[Python-Dev] Re: [I18n-sig] Changes to gettext.py for Python 2.3

Martin v. Löwis martin@v.loewis.de
12 Apr 2003 13:43:28 +0200

Barry Warsaw <barry@python.org> writes:

> I used standard msgfmt to turn that into a .mo file.  Then created a
> GNUTranslation(fp, coerce=True) and called
> >>> t.ugettext(u'ab\xde')
> u'\xa4yz'
> This is what I should expect, right? ;)

More or less, yes. Now, what happens if you pot "real" non-ASCII
(i.e. bytes above 127) into the message id, like so:

msgid "abö"
msgstr "\xc2\xa4yz"

msgfmt will still accept that, but msgunfmt will complain:

msgunfmt: warning: The following msgid contains non-ASCII characters.
                   This will cause problems to translators who use a
                   character encoding different from yours. Consider
                   using a pure ASCII msgid instead.
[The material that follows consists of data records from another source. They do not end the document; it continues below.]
Relaxed crystal structures

TaMo3Be8 (P3m1), relaxed in r2SCAN:
{"group": "P3m1", "cell": {"a": 4.483, "c": 7.335}, "sites": [["Ta", "1a", 0, 0, 0], ["Mo", "1a", 0, 0, 0.3747], ["Mo", "1b", "1/3", "2/3", 0.4982], ["Mo", "1b", "1/3", "2/3", 0.8655], ["Be", "1c", "2/3", "1/3", 0.4338], ["Be", "1c", "2/3", "1/3", 0.9339], ["Be", "3d", 0.4963, 0.5037, 0.1862], ["Be", "3d", 0.8364, 0.1636, 0.6835]]}

Ta4BeB7 (P-6m2), relaxed in r2SCAN:
{"group": "P-6m2", "cell": {"a": 6.271, "c": 3.267}, "sites": [["Ta", "1c", "1/3", "2/3", 0], ["Ta", "3j", 0.8315, 0.1685, 0], ["Be", "1b", 0, 0, 0.5], ["B", "1f", "2/3", "1/3", 0.5], ["B", "3k", 0.1705, 0.8295, 0.5], ["B", "3k", 0.4994, 0.5006, 0.5]]}

Ta3BeB8 (Fmm2), relaxed in r2SCAN:
{"group": "Fmm2", "cell": {"a": 6.055, "b": 10.521, "c": 6.706}, "sites": [["Be", "4a", 0, 0, 0.085], ["Ta", "4a", 0, 0, 0.4908], ["Ta", "8b", 0.25, 0.25, -0.0158], ["B", "8c", 0, 0.1652, 0.2333], ["B", "8c", 0, 0.1647, 0.7415], ["B", "16e", 0.2514, 0.0825, 0.2416]]}

Ta2MoB4 (Imm2), relaxed in r2SCAN:
{"group": "Im2m", "cell": {"a": 3.241, "b": 13.897, "c": 3.121}, "sites": [["Ta", "2b", 0, 0, 0.5], ["Ta", "2a", 0, 0.1883, 0], ["Mo", "2a", 0, 0.8157, 0], ["B", "2a", 0, 0.3665, 0], ["B", "2a", 0, 0.6346, 0], ["B", "2b", 0, 0.4355, 0.5], ["B", "2b", 0, 0.5652, 0.5]]}

Ta3MoB8 (Fmmm), relaxed in r2SCAN:
{"group": "Fmmm", "cell": {"a": 6.164, "b": 10.659, "c": 6.59}, "sites": [["Mo", "4a", 0, 0, 0], ["Ta", "4b", 0, 0, 0.5], ["Ta", "8e", 0.25, 0.25, 0], ["B", "16m", 0, 0.1665, 0.2506], ["B", "16k", 0.25, 0.0829, 0.25]]}

Ta4BeB7 (Cmm2), relaxed in r2SCAN:
{"group": "Cmm2", "cell": {"a": 6.272, "b": 6.53, "c": 5.432}, "sites": [["Be", "2a", 0, 0, 0], ["B", "2a", 0, 0, 0.3425], ["B", "2b", 0, 0.5, 0.0001], ["B", "2b", 0, 0.5, 0.3329], ["B", "4d", 0.2519, 0, 0.5011], ["B", "4d", 0.2573, 0, 0.8307], ["Ta", "4e", 0, 0.2494, 0.6657], ["Ta", "4c", 0.25, 0.25, 0.1695]]}

Ta4BeB7 (C2), relaxed in r2SCAN:
{"group": "C2", "cell": {"a": 7.249, "b": 5.425, "c": 6.278, "beta": 115.7}, "sites": [["Ta", "4c", 0.2495, 0, 0.8729], ["Ta", "4c", 0.2506, 0.0008, 0.3767], ["Be", "2a", 0, 0.8344, 0], ["B", "2a", 0, 0.1767, 0], ["B", "2b", 0, 0.1651, 0.5], ["B", "2b", 0, 0.8332, 0.5], ["B", "4c", 0.0007, 0.663, 0.7437], ["B", "4c", 0.0016, 0.334, 0.7492]]}
Relaxed crystal structures

BiMoO4 (P21/c), relaxed in r2SCAN+rVV10:
{"group": "P2_1/n", "cell": {"a": 5.664, "b": 11.635, "c": 4.922, "beta": 93.16}, "sites": [["Bi", "4e", 0.2406, 0.5134, 0.7743], ["Mo", "4e", 0.3497, 0.2591, 0.266], ["O", "4e", 0.1347, 0.3094, 0.4785], ["O", "4e", 0.1431, 0.1949, 0.9738], ["O", "4e", 0.4207, 0.4, 0.0701], ["O", "4e", 0.4079, 0.0994, 0.3964]]}

Mg4Sb2O9 (P-3c1), relaxed in r2SCAN+rVV10:
{"group": "P-3c1", "cell": {"a": 5.157, "c": 13.917}, "sites": [["Sb", "4c", 0, 0, 0.1439], ["Mg", "4d", "1/3", "2/3", 0.0174], ["Mg", "4d", "1/3", "2/3", 0.3129], ["O", "6f", 0.2868, 0, 0.25], ["O", "12g", 0.0285, 0.3531, 0.9145]]}
Relaxed crystal structures

ZrVAs (I4/mmm), relaxed in r2SCAN+rVV10:
{"group": "I4/mmm", "cell": {"a": 3.749, "c": 14.092}, "sites": [["Zr", "4e", 0, 0, 0.1725], ["V", "4c", 0, 0.5, 0], ["As", "4e", 0, 0, 0.373]]}

ZrVSb (P4/nmm), relaxed in r2SCAN+rVV10:
{"group": "P4/nmm", "origin": 1, "cell": {"a": 3.909, "c": 7.524}, "sites": [["V", "2a", 0, 0, 0], ["Zr", "2c", 0, 0.5, 0.3577], ["Sb", "2c", 0, 0.5, 0.7501]]}

ZrVSe (I4/mmm), relaxed in r2SCAN+rVV10:
{"group": "I4/mmm", "cell": {"a": 3.778, "c": 13.84}, "sites": [["Zr", "4e", 0, 0, 0.1709], ["V", "4c", 0, 0.5, 0], ["Se", "4e", 0, 0, 0.3722]]}

Zr2VAs2 (I4/mmm), relaxed in r2SCAN+rVV10:
{"group": "I4/mmm", "cell": {"a": 3.761, "c": 25.35}, "sites": [["V", "4c", 0, 0.5, 0], ["Zr", "4e", 0, 0, 0.095], ["As", "4e", 0, 0, 0.204], ["Zr", "4e", 0, 0, 0.3174], ["As", "4e", 0, 0, 0.4287]]}

Zr2VAs2 (P4/nmm), relaxed in r2SCAN+rVV10:
{"group": "P4/nmm", "origin": 1, "cell": {"a": 3.715, "c": 12.908}, "sites": [["V", "2a", 0, 0, 0], ["Zr", "2c", 0, 0.5, 0.1985], ["As", "2c", 0, 0.5, 0.4127], ["Zr", "2c", 0, 0.5, 0.6378], ["As", "2c", 0, 0.5, 0.8597]]}

Zr3V2As3 (P4/nmm), relaxed in r2SCAN+rVV10:
{"group": "P4/nmm", "origin": 1, "cell": {"a": 3.751, "c": 19.769}, "sites": [["V", "4f", 0, 0, 0.3215], ["Zr", "2c", 0, 0.5, 0.8013], ["As", "2c", 0, 0.5, 0.9414], ["Zr", "2c", 0, 0.5, 0.0872], ["As", "2c", 0, 0.5, 0.2299], ["As", "2c", 0, 0.5, 0.4118], ["Zr", "2c", 0, 0.5, 0.555]]}

Zr3V2As3 (P4/nmm), relaxed in r2SCAN+rVV10:
{"group": "P4/nmm", "origin": 1, "cell": {"a": 3.711, "c": 20.089}, "sites": [["V", "4f", 0, 0, 0.3208], ["Zr", "2c", 0, 0.5, 0.806], ["As", "2c", 0, 0.5, 0.9438], ["Zr", "2c", 0, 0.5, 0.0884], ["As", "2c", 0, 0.5, 0.2307], ["Zr", "2c", 0, 0.5, 0.4494], ["As", "2c", 0, 0.5, 0.5906]]}

Zr2VAs2 (P4/nmm), relaxed in PBEsol:
{"group": "P4/nmm", "origin": 1, "cell": {"a": 3.69, "c": 12.8}, "sites": [["V", "2a", 0, 0, 0], ["Zr", "2c", 0, 0.5, 0.1989], ["As", "2c", 0, 0.5, 0.4148], ["Zr", "2c", 0, 0.5, 0.6381], ["As", "2c", 0, 0.5, 0.8597]]}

If you think about this, this is really bad: If you mean to apply the
charset= to both msgid and msgstr, then translators using a different
charset from yours are in big trouble.

They are faced with three problems:
1. They don't know what the charset of the msgids is. The PO files do
   have a charset declaration, the POT files typically don't.
2. They need to convert the msgids from the POT encoding to their
   native encoding. There are no tools available to support that readily;
   tools like iconv might correctly convert the msgids, but won't update
   the charset= in the POT file (if the charset was filled out).
3. By converting the msgids, they are also changing them. That means
   the msgids are not really suitable as keys anymore.